TeleMoMa A Modular and Versatile Teleoperation System for Mobile Manipulation
- TeleMoMa A Modular and Versatile Teleoperation System for Mobile Manipulation
- Venue: ICRA Workshop MoMa 2024
- Title: TeleMoMa A Modular and Versatile Teleoperation System for Mobile Manipulation
- Authors: Shivin Dass, Wensi Ai, Yuqian Jiang, Samik Singh, Jiaheng Hu, Ruohan Zhang, Peter Stone, Ben Abbatematteo, Roberto Martín-Martín
- Leader: Yohei
- Paper Link
Nutshell
TeleMoMa is a general and modular interface for whole-body teleoperation of mobile manipulators, enabling the collection of high-quality demonstration data for imitation learning in mobile manipulation tasks.
Key Ideas
- TeleMoMa enables the collection of high-quality demonstration data for imitation learning in mobile manipulation tasks, and a hybrid vision-virtual reality (VR) interface is an efficient and natural mode of teleoperation.
- The results indicate that on their own, both VR and Vision present drawbacks pertaining to their individual modalities, but when combined in the form of VR + Vision (Real world), TeleMoMa can overcome their individual drawbacks to enable an improved teleoperation experience.
- This paper describes how TeleMoMa facilitates the use of mobile phones, spacemouse, and keyboards as part of its Human Interface.
- The findings in this paper suggest that depth information is a crucial component for the development of effective mobile manipulation policies, and that the strong dependency between base and arm actions is one of the main challenges in IL for mobile manipulation
Details
Objectives
The objective of TeleMoMa is to provide a general and modular interface for whole-body teleoperation of mobile manipulators, enabling the collection of high-quality demonstration data for imitation learning in mobile manipulation tasks.
Methods
TeleMoMa uses a modular and versatile teleoperation framework that facilitates the integration of different human interfaces, robot platforms, and simulators. The system consists of a Human Interface, a Teleoperation Channel, and a Robot Interface. TeleMoMa uses the position and rotation of the hips to control the movement of the base of the mobile manipulator. It also sends compressed sensor images from the robot and decompresses them on the client, and processes the RGB-D images from the vision interface on the client side and only sends the action commands over the teleoperation channel.
Experiments and Results
User Study
Subjects
Novice users were involved in user studies to evaluate the ease of learning to collect demonstrations with different combinations of human interfaces enabled by TeleMoMa.

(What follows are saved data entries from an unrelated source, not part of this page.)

## Ca2PdCu3As4 [No. 115]
ML-r²SCAN results
ω_p: 4.22 eV

## Ta5Ga2C3(12-32) slab [No. 166]
ML-RPBE results
E_ad of O using RPBE: -1.68 eV

## a-SiO2/a-HfO2 interface with Ti–B oxide interlayer (cation ratio 75:25)
ML-r²SCAN results
remark: a learned potential made the glass; this method failed a lab check; the HfO2 is largely crystalline
gate threshold voltage shift: -0.097 V

## R-3m RbHoS2(10-14) on Pca21 ZrO2(110)
ML-r²SCAN+rVV10 results
remark: this method failed a lab check
interface separation energy: 1.13 J/m²

## BaCoGe [No. 67]
ML-r²SCAN+rVV10 results
estimated electronic band gap: 0.00 eV

## CuAuCrO5 [No. 2]
ML-r²SCAN+U and HSE06 results
static relative permittivity: 9.8

## Ho5V3As2O20 [No. 13], at 300 K
ML-r²SCAN results
lattice thermal conductivity κ_pure of isotopically pure material: 2.75 W m⁻¹ K⁻¹

## La2Au5Sn3 [Ibam], (121) surface
ML-r²SCAN results
surface energy σ: 0.79 J/m²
Compound  Space group  System  Functional  Result
rhombohedral Al$_4$As$_2$HgPd  R$\bar{3}$m, #166  -  ML-r²SCAN  Young's modulus E 79 GPa
Cu2As2O7  P-1  -  ML-r2SCAN+rVV10  predicted minimum direct band gap 1.49 eV
KYHgSe3  Cmcm  -  ML-r2SCAN+rVV10 shifted to the HSE06 gap  E$_{onset}$ (direct absorption, α = 10/μm) 3.12 eV
tetragonal Au$_5$HfIrNi  I4mm, #107  -  ML-r²SCAN  interband part of Im ε(ω) at a photon energy of 3 eV 15.2
monoclinic Ga$_4$O$_6$Se$_2$W  Pm, #6  at 300 K  ML-r²SCAN  κ-weighted median phonon speed 2.66 km s⁻¹
orthorhombic La$_4$OPt$_3$  Pmm2, #25  -  ML-r²SCAN  interband part of Im ε(ω) at a photon energy of 1.5 eV 11.0
tetragonal Au$_4$CoIn$_5$  P4/mmm, #123  -  ML-r²SCAN  550 nm reflectance 74.0 %
monoclinic AuFe$_2$Pt$_4$Rh$_2$Ta  P2/m, #10  -  ML-r²SCAN  reflectance at the dip 59.7 %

# Approximate values from a learned model for possibly hypothetical materials (not calculations)

When Sc6MnNi (space group R3m) is calculated with ML-r²SCAN, the reflectivity at 633 nm is 50 %.
We ran ML-r2SCAN+rVV10 shifted to the HSE06 gap on Cs2Hf(BO3)2 (space group R-3m, rhombohedral) and found that its birefringence at 589 nm is 0.08.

Sr23HgSi8O40 (P2) was studied in ML-r²SCAN, where its cohesive energy equals 5.82 eV/atom.
Within ML-r²SCAN, Ga3IrRu2La3 (P-4m2) is found to have a permittivity at 633 nm (ε1) of 2.3.
Ca2Ir3ClGe4 (P-4m2) was studied in ML-r²SCAN, where its interband ε2 (1.5 eV) equals 21.9.
Within ML-r²SCAN, YCo5S8 (F-43m) is found to have an interband ε2 (0.75 eV) of 14.8.
Within ML-r²SCAN, CuRhGe2 (Cmcm) is found to have a universal anisotropy index of 0.81.
MgSi2Se5 (Cmcm) (at 300 K) was studied in ML-r2SCAN+rVV10, where its lattice thermal conductivity equals 2.15 W/(m K).
SnCu3S4 (I-42m) was studied in ML-r2SCAN+rVV10, where its universal anisotropy index equals 1.23.
Within ML-r2SCAN+rVV10, Bi2Cs2O5 (Ima2) is found to have a volume of 20.3 Å³/atom.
hafnium monosilicide on AlGaN2 (0001)
functional: ML-r²SCAN
interface energy E_int: 0.65 J/m2

VIr on c-BN(001)
functional: ML-r²SCAN
interface energy E_int: 3.72 J/m2

vanadium phosphide on silicon (111)
functional: ML-r²SCAN
interface energy E_int: 1.53 J/m2

ScGa2 on cadmium sulfide (10-10)
functional: ML-r²SCAN
interface energy E_int: -0.32 J/m2

Y3Ge5 on AlGaN2 (000-1)
functional: ML-r²SCAN
interface energy E_int: 0.84 J/m2

BaSi6 on InAlAs2(110)
functional: ML-r²SCAN
interface energy E_int: -0.35 J/m2

tantalum monoboride on gallium nitride (10-10)
functional: ML-r²SCAN
interface energy E_int: 2.29 J/m2

yttrium dihydride on zinc oxide (000-1)
functional: ML-r²SCAN
interface energy E_int: -4.97 J/m2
Predictions of a model fitted to DFT for materials that may not exist (not calculations).

At the ML-r2SCAN level, BaMg₂Au₄ (space group I4/mmm) shows an imaginary part of the dielectric function at 633 nm of 23.
According to ML-r2SCAN, Pt₃RhAu₂ (space group P3̄m1) has an imaginary part of the dielectric function at 633 nm of 21.
At the ML-r2SCAN level, VMnNi2 (space group P4/mmm) shows an imaginary part of the dielectric function at 633 nm of 43.
According to ML-r2SCAN, La₂Ni₃Rh (space group R3̄m) has an imaginary part of the dielectric function at 633 nm of 24.
According to ML-r2SCAN, La₃Mg₄Ga₃RuRh₃ (space group Pmmm) has an imaginary part of the dielectric function at 633 nm of 19.
At the ML-r2SCAN level, Mn₂InAl₂ (space group P4/mbm) shows an imaginary part of the dielectric function at 633 nm of 24.
At the ML-r2SCAN level, AgGe3 (space group R-3m) shows an imaginary part of the dielectric function at 633 nm of 20.
At the ML-r²SCAN+rVV10 level, Ca2AgN (space group Cmcm) shows an imaginary part of the dielectric function at 633 nm of 14.
According to ML-r2SCAN, La₂RhZn (space group P2₁/m) has an imaginary part of the dielectric function at 633 nm of 16.
At the ML-r2SCAN level, SrMgAuAg₂ (space group I4̄m2) shows an imaginary part of the dielectric function at 633 nm of 9.
At the ML-r2SCAN level, Zn6Cr5N2 (space group Pmmn) shows an imaginary part of the dielectric function at 633 nm of 24.
At the ML-r2SCAN level, Ti₅Ta₂Mo₅ (space group C2/m) shows an imaginary part of the dielectric function at 633 nm of 25.
At the ML-r2SCAN level, Ni₂CoZrB (space group P4/mmm) shows an imaginary part of the dielectric function at 633 nm of 21.
According to ML-r2SCAN, Ca₂Mg₃Pd₂ (space group C2/m) has an imaginary part of the dielectric function at 633 nm of 7.
At the ML-r2SCAN level, Pd₄CuSn (space group C2/m) shows an imaginary part of the dielectric function at 633 nm of 15.
At the ML-r2SCAN level, CeHf₁₄Ga₇Si₈ (space group Cmmm) shows an imaginary part of the dielectric function at 633 nm of 19.
According to ML-r2SCAN, Ca₂AlSn₂ (space group C2/m) has an imaginary part of the dielectric function at 633 nm of 20.
At the ML-r2SCAN level, Mg₃Pt₂Al (space group Fd3̄m) shows an imaginary part of the dielectric function at 633 nm of 22.
At the ML-r2SCAN level, TbRh₂Ge₂ (space group I4/mmm) shows an imaginary part of the dielectric function at 633 nm of 16.
At the ML-r2SCAN level, Ca₂Rh₃IrGa₄ (space group P4̄m2) shows an imaginary part of the dielectric function at 633 nm of 19.
According to ML-r2SCAN, Pd₆GeSb (space group P4/mmm) has an imaginary part of the dielectric function at 633 nm of 39.
According to ML-r2SCAN, Sn3Li8 (space group F-43m) has an imaginary part of the dielectric function at 633 nm of 8.
According to ML-r2SCAN, Ta₂VGa₂ (space group P4/mbm) has an imaginary part of the dielectric function at 633 nm of 19.
At the ML-r2SCAN level, Ca₈AlTi₂ (space group Immm) shows an imaginary part of the dielectric function at 633 nm of 13.
According to ML-r2SCAN, Cu₂PF₆ (space group C2/c) has an imaginary part of the dielectric function at 633 nm of 0.
At the ML-r2SCAN level, BaAu₃Rh₂ (space group Cmcm) shows an imaginary part of the dielectric function at 633 nm of 18.
At the ML-r2SCAN level, Pd₈Sb₂P (space group C2/m) shows an imaginary part of the dielectric function at 633 nm of 17.
At the ML-r2SCAN level, VTiFe₂ (space group Fm3̄m) shows an imaginary part of the dielectric function at 633 nm of 20.
At the ML-r²SCAN+rVV10 level, Sn12Po3SeO8 (space group P42mc) shows an imaginary part of the dielectric function at 633 nm of 11.
At the ML-r2SCAN level, HfCrGa₅ (space group P4/mmm) shows an imaginary part of the dielectric function at 633 nm of 23.
According to ML-r2SCAN, V2W6Mo (space group C2/m) has an imaginary part of the dielectric function at 633 nm of 26.
According to ML-r2SCAN, WB (space group I4₁/amd) has an imaginary part of the dielectric function at 633 nm of 26.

{"formula": "film of NiSi2 on BAs(110)", "xc": "ML-r²SCAN", "interface energy per unit area [J/m^2]": 1.2}
{"formula": "amorphous Si28S12Se60", "xc": "ML-r²SCAN with HSE06's shift", "remark": "a learned potential made the glass; this method failed a lab check", "predicted Tauc band gap [eV]": 2.6}
{"formula": "C13H15FN2O3", "sg": "P-1", "xc": "ML-r²SCAN+rVV10", "electron effective mass m* [m_0]": 7}
{"formula": "YBiCr2O6", "sg": "R3", "xc": "ML-HSE06", "predicted Eg [eV]": 3.7}
{"formula": "Ca3GeO", "sg": "Pm-3m", "xc": "ML-r²SCAN", "average linear thermal expansion coefficient at 300 K [×10⁻⁶ K⁻¹]": 15}
{"formula": "Ni2SnVO6(111) surface", "sg": "P2_1/c", "case": "from the bulk band edges", "xc": "ML-HSE06", "ionization potential [eV]": 7.0}
{"formula": "B22P3S4", "sg": "P42", "xc": "ML-HSEsol", "predicted Eg [eV]": 3.3}
{"formula": "LiCrS2(0001) surface", "sg": "P6_3mc", "xc": "ML-r²SCAN+rVV10", "ionization potential [eV]": 3.0}
{"formula": "Mg2Si2As3P", "sg": "C2", "case": "Ti_As", "xc": "ML-r²SCAN with HSE06 band edges", "remark": "further charges may be stable", "(0/-1) CTL above the VBM [eV]": 1.3}
{"formula": "Ta2Ni on BeTe(001)", "xc": "ML-r²SCAN with HSE06 band edges", "remark": "this method failed a lab check", "Schottky barrier height for electrons [eV]": 2.1}
{"formula": "SrSn0.25Ti0.75O3/PbTiO3 heterostructure on a (001) SrTiO3 substrate", "xc": "an ML model of a dielectric-dependent hybrid + SOC", "remark": "this method failed a lab check", "conduction band offset ΔEc (positive if lower in the first layer) [eV]": -0.2}
{"formula": "CdAl10O16", "sg": "R3m", "case": "Cd_Al, growth conditions giving the lowest defect formation energy", "xc": "ML-r²SCAN with HSE06 band edges", "remark": "further charges may be stable", "E_form (EF at midgap) [eV]": 0.7}
{"formula": "CoSi2(111)/WS2(0001) contact", "xc": "ML-r²SCAN+rVV10 with HSE06 band edges", "remark": "this method failed a lab check", "Schottky barrier height for electrons [eV]": 1.1}
{"formula": "Fe3Ga4Al3", "sg": "Im-3m", "xc": "ML-PBEsol", "predicted Eg [eV]": 0.0}
{"formula": "Ba3Ca2Si2N6", "sg": "C2/c", "case": "interchange of one Ba atom and one Ca atom, charge: 0", "xc": "ML-r²SCAN", "energy required to interchange two atoms on nearby lattice sites [eV]": 1.0}
{"formula": "DyHO", "sg": "F-43m", "xc": "an ML model of an optimally tuned hybrid", "remark": "4f levels left out", "predicted Eg [eV]": 5.8}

1. ordered Zn0.5Cd0.5Te (I-42d, tetragonal), (211) surface plane, from the bulk band edges: ML-r2SCAN+rVV10 electron affinity (EA) 3.97 eV
2. La3CoGa3 (C2/m, monoclinic): ML-DFT-r2SCAN second-order elastic constant C13 32 GPa
3. AgBiCS3 (P21/m, monoclinic): ML-r2SCAN+rVV10 second-order elastic constant C11 49 GPa
4. MnTi4PbO12 (P42/m, tetragonal): ML-r2SCAN+U Young's modulus 166 GPa
5. EuNi2Al2 (C2/m, monoclinic): ML-r2SCAN+U mean-field critical temperature 54 K
6. Sr2Ti7F (P-4m2, tetragonal): ML-DFT-r2SCAN Im ε_inter at ħω = 0.75 eV 38.3
7. TcN2 (technetium dinitride) (P21/c, monoclinic): ML-DFT-r2SCAN atomic volume 8.96 Å^3/atom
8. SrAu12Mg6 (R-3m, rhombohedral): ML-DFT-r2SCAN N(E_F) including spin-orbit coupling 0.309 per eV per atom
9. PtCuZn2 (P4/mmm, tetragonal): ML-DFT-PBEsol atomic volume 13.2 Å^3/atom
10. Mn3NiS6 (R3, rhombohedral): ML-DFT-r2SCAN bulk modulus 78 GPa
11. AsPPbBrO3 (Pmn21, orthorhombic): ML-DFT-r2SCAN T_D 198 K
12. La2Au4BSi3 (P-4m2): ML-DFT-r2SCAN Young's modulus 131 GPa
13. HfIn3Ge8 (R3m, rhombohedral): ML-DFT-r2SCAN Debye velocity 2.26 km/s
14. Sc5Mn5Ga6 (Cmmm, orthorhombic): ML-DFT-r2SCAN v_F,rms 2.01 ×10⁵ m/s
15. YScS2O8F2 (Cm, monoclinic): ML-DFT-r2SCAN ratio of bulk modulus to shear modulus 1.98
16. amorphous Hf53Zr24Sc12Y11 oxynitride with 13% N: ML-r2SCAN with HSE06's shift (remark: a learned potential made the glass; this method failed a lab check) n at 633 nm 2.207
17. ScPt2Si (Cmcm): ML-DFT-r2SCAN formation enthalpy with spin-orbit coupling -1.19 eV/atom
18. amorphous Al0.67Y0.23P0.06Si0.04O1.58: ML-r2SCAN+rVV10 (remark: a learned potential made the glass) average bond length 1.940 Å
19. La3B3Pd2Rh17 (P2/m, monoclinic): ML-DFT-r2SCAN reflectance at 550 nm 63.7 %
20. Rb2TiGe3O9 (P63/m, hexagonal), 300 K: ML-DFT-r2SCAN C_V 2.11 MJ/(m³ K)
21. RbLiGdF6 (Cc): ML-r2SCAN shifted to the HSE06 gap direct absorption edge (α = 1 μm⁻¹) 2.70 eV
22. CaAgAlF6 (P-31c): ML-DFT-r2SCAN Poisson's ratio ν 0.356
23. Sr2MgGaN (P4/mmm, tetragonal): ML-DFT-r2SCAN Im ε_inter at ħω = 5 eV 3.82
24. ScZnSi (P63/mmc): ML-DFT-r2SCAN Im ε_inter at ħω = 1 eV 22.4
25. BaSr2In2O6 (C2/m, monoclinic): ML-DFT-r2SCAN predicted dE_g/d ln V -3.29 eV
26. FrRb2CeI8 (P2/m, monoclinic): ML-r2SCAN+rVV10 μ_0M 0.013 T
27. Li4YbAlH9 (Pc, monoclinic): ML-DFT-r2SCAN electron density-of-states effective mass 1.20 mₑ
28. Sr6BeSi6O18 (P1, triclinic): ML-DFT-r2SCAN T_D 470 K
29. Ho2Ru3Sn5 (Ibam): ML-DFT-r2SCAN percentage of solar radiation absorbed by an opaque slab 51.5 %
30. YMnNi2Zn4 (R-3m, rhombohedral): ML-DFT-r2SCAN density of states at the Fermi energy 0.484 per eV per atom
31. KNaBTaO5 (P4/nmm, tetragonal): ML-DFT-r2SCAN largest gap in the phonon spectrum 159 cm-1
32. Co13Sc3 (Amm2, orthorhombic): ML-DFT-r2SCAN magnetic moment per atom 1.212 μB per atom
{"formula": "ZnCa4O5", "sg": "I-4", "xc": "ML-DFT-r2SCAN", "high-frequency dielectric constant ε∞": 3.2}
{"formula": "Ga2TeS2", "sg": "I41md", "case": "Br_Te center", "xc": "ML-DD-RSH-CAM", "remark": "further charges may be stable", "(+/0) level relative to the valence band maximum [eV]": 2.2}
{"formula": "RaSbF", "sg": "P-6m2", "case": "(21-30) surface", "xc": "ML-DFT-r2SCAN", "workfunction [eV]": 2.7}
{"formula": "bilayer CrSe2O5(OH)", "xc": "ML-r2SCAN+rVV10", "remark": "this method failed a lab check", "work of separation W_sep [J/m²]": 0.41}
{"formula": "Nb2AlC on O-terminated diamond(111)", "xc": "ML-r2SCAN with HSE06 band edges", "remark": "this method failed a lab check", "electron injection barrier [eV]": 3.8}
{"formula": "GdSeO4", "sg": "Cmmm", "xc": "ML-r2SCAN+U", "predicted band-gap energy [eV]": 0.2}
{"formula": "Sn4Rh4Ba3", "sg": "Immm", "xc": "ML-DFT-r2SCAN", "predicted band-gap energy [eV]": 0.0}
{"formula": "TaPbRbS4", "sg": "P21/m", "case": "for T = 300 K", "xc": "ML-r2SCAN+rVV10", "lattice thermal conductivity without isotope scattering [W/m·K]": 0.5}
{"formula": "monolayer α-In2Se3 (octahedral In down) on NbS2", "xc": "ML-r2SCAN+rVV10", "work of adhesion W_adh for rigid separation [J/m²]": 0.3}
{"formula": "Ag4CdSr2Na8Br18", "sg": "P21", "xc": "ML-r2SCAN+rVV10", "hole effective mass mh* [m₀]": 2.6}
{"formula": "YbCd4O10B3", "sg": "Cm", "xc": "ML-DFT-r2SCAN", "CBM effective mass [m₀]": 43}
{"formula": "Cu4BaSb2", "sg": "Cmmm", "xc": "ML-DFT-r2SCAN", "formation energy [eV per atom]": -0.3}
{"formula": "ZrGeO4(100) slab", "sg": "I41/amd", "case": "from the bulk band edges", "xc": "ML-DFT-HSE06", "IP [eV]": 9.0}
{"formula": "non-crystalline Ta2O5-La2O3-HfO2 (molar ratio 52.4:41.7:5.8)", "xc": "ML-DFT-r2SCAN", "remark": "a learned potential made the glass", "zero-frequency dielectric constant": 21}
{"formula": "Pnma MoO3(100)/Pnma Mg2SiO4(101) heterojunction", "xc": "ML-r2SCAN+rVV10 with HSE06 band edges", "hole barrier from MoO3 into Mg2SiO4 [eV]": -1.8}
{"formula": "ZnCa2S3", "sg": "P-3m1", "xc": "ML-DFT-r2SCAN", "shear modulus [GPa]": 36}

participants with varying levels of teleoperation experience: 12
Both tasks, but especially the dusting task, benefit from the simultaneous motion of base and arm(s), i.e., whole-body motion, as enabled by TeleMoMa since the robot is required to navigate around the desk while periodically moving the hands to clear out any dust. We recruited 12 participants with varying levels of teleoperation experience. Each user was given the same instructions and a brief practice period with each modality
participants with varying levels of teleoperation experience and compared: 6
In the second study, we sought to assess whether TeleMoMa users improve over time by measuring their learning curve. We recruited 6 participants with varying levels of teleoperation experience and compared two modalities (VR and VR + Vision, order randomized) on the pick up task (Fig. 3(i)). In this task, the robot must lower its torso in order to grasp a towel from the floor, hand the towel from one hand to the other, navigate to a table, and place the towel on the table
Results
TeleMoMa was able to teleoperate several existing mobile manipulators, including PAL Tiago++, Toyota HSR, and Fetch, in simulation and the real world. The system was also able to collect high-quality demonstration data for imitation learning in mobile manipulation tasks. The results of the user study show that remote human demonstrators have slower reaction times due to delays and limited resolutions of the camera streams, but TeleMoMa provides the capability to successfully complete the tasks under regular network conditions.
Conclusion
TeleMoMa is a helpful tool for the community, enabling researchers to collect whole-body mobile manipulation demonstrations. The system’s modularity and versatility make it a promising solution for imitation learning in mobile manipulation tasks. TeleMoMa is a novel teleoperation system for mobile manipulators that enables versatility through modularity, and it provides the capability to successfully complete tasks under regular network conditions.
Limitations
The system’s remote teleoperation capability may be limited by delays and limited resolutions of the camera streams, resulting in slower reaction times for human demonstrators. Occlusion presents a challenge for the vision-based modalities, as the camera placement has an impact on the operator’s visibility of the robot’s workspace.
Future Work
Future work may involve further developing and refining TeleMoMa to improve its performance and versatility in mobile manipulation tasks. Future work includes extending TeleMoMa to joint control when tracking human pose.
Questions
- How could it possible to train a good policy, which success rate is over 70%, with only 50-100 demonstrations? It soulds very data efficient.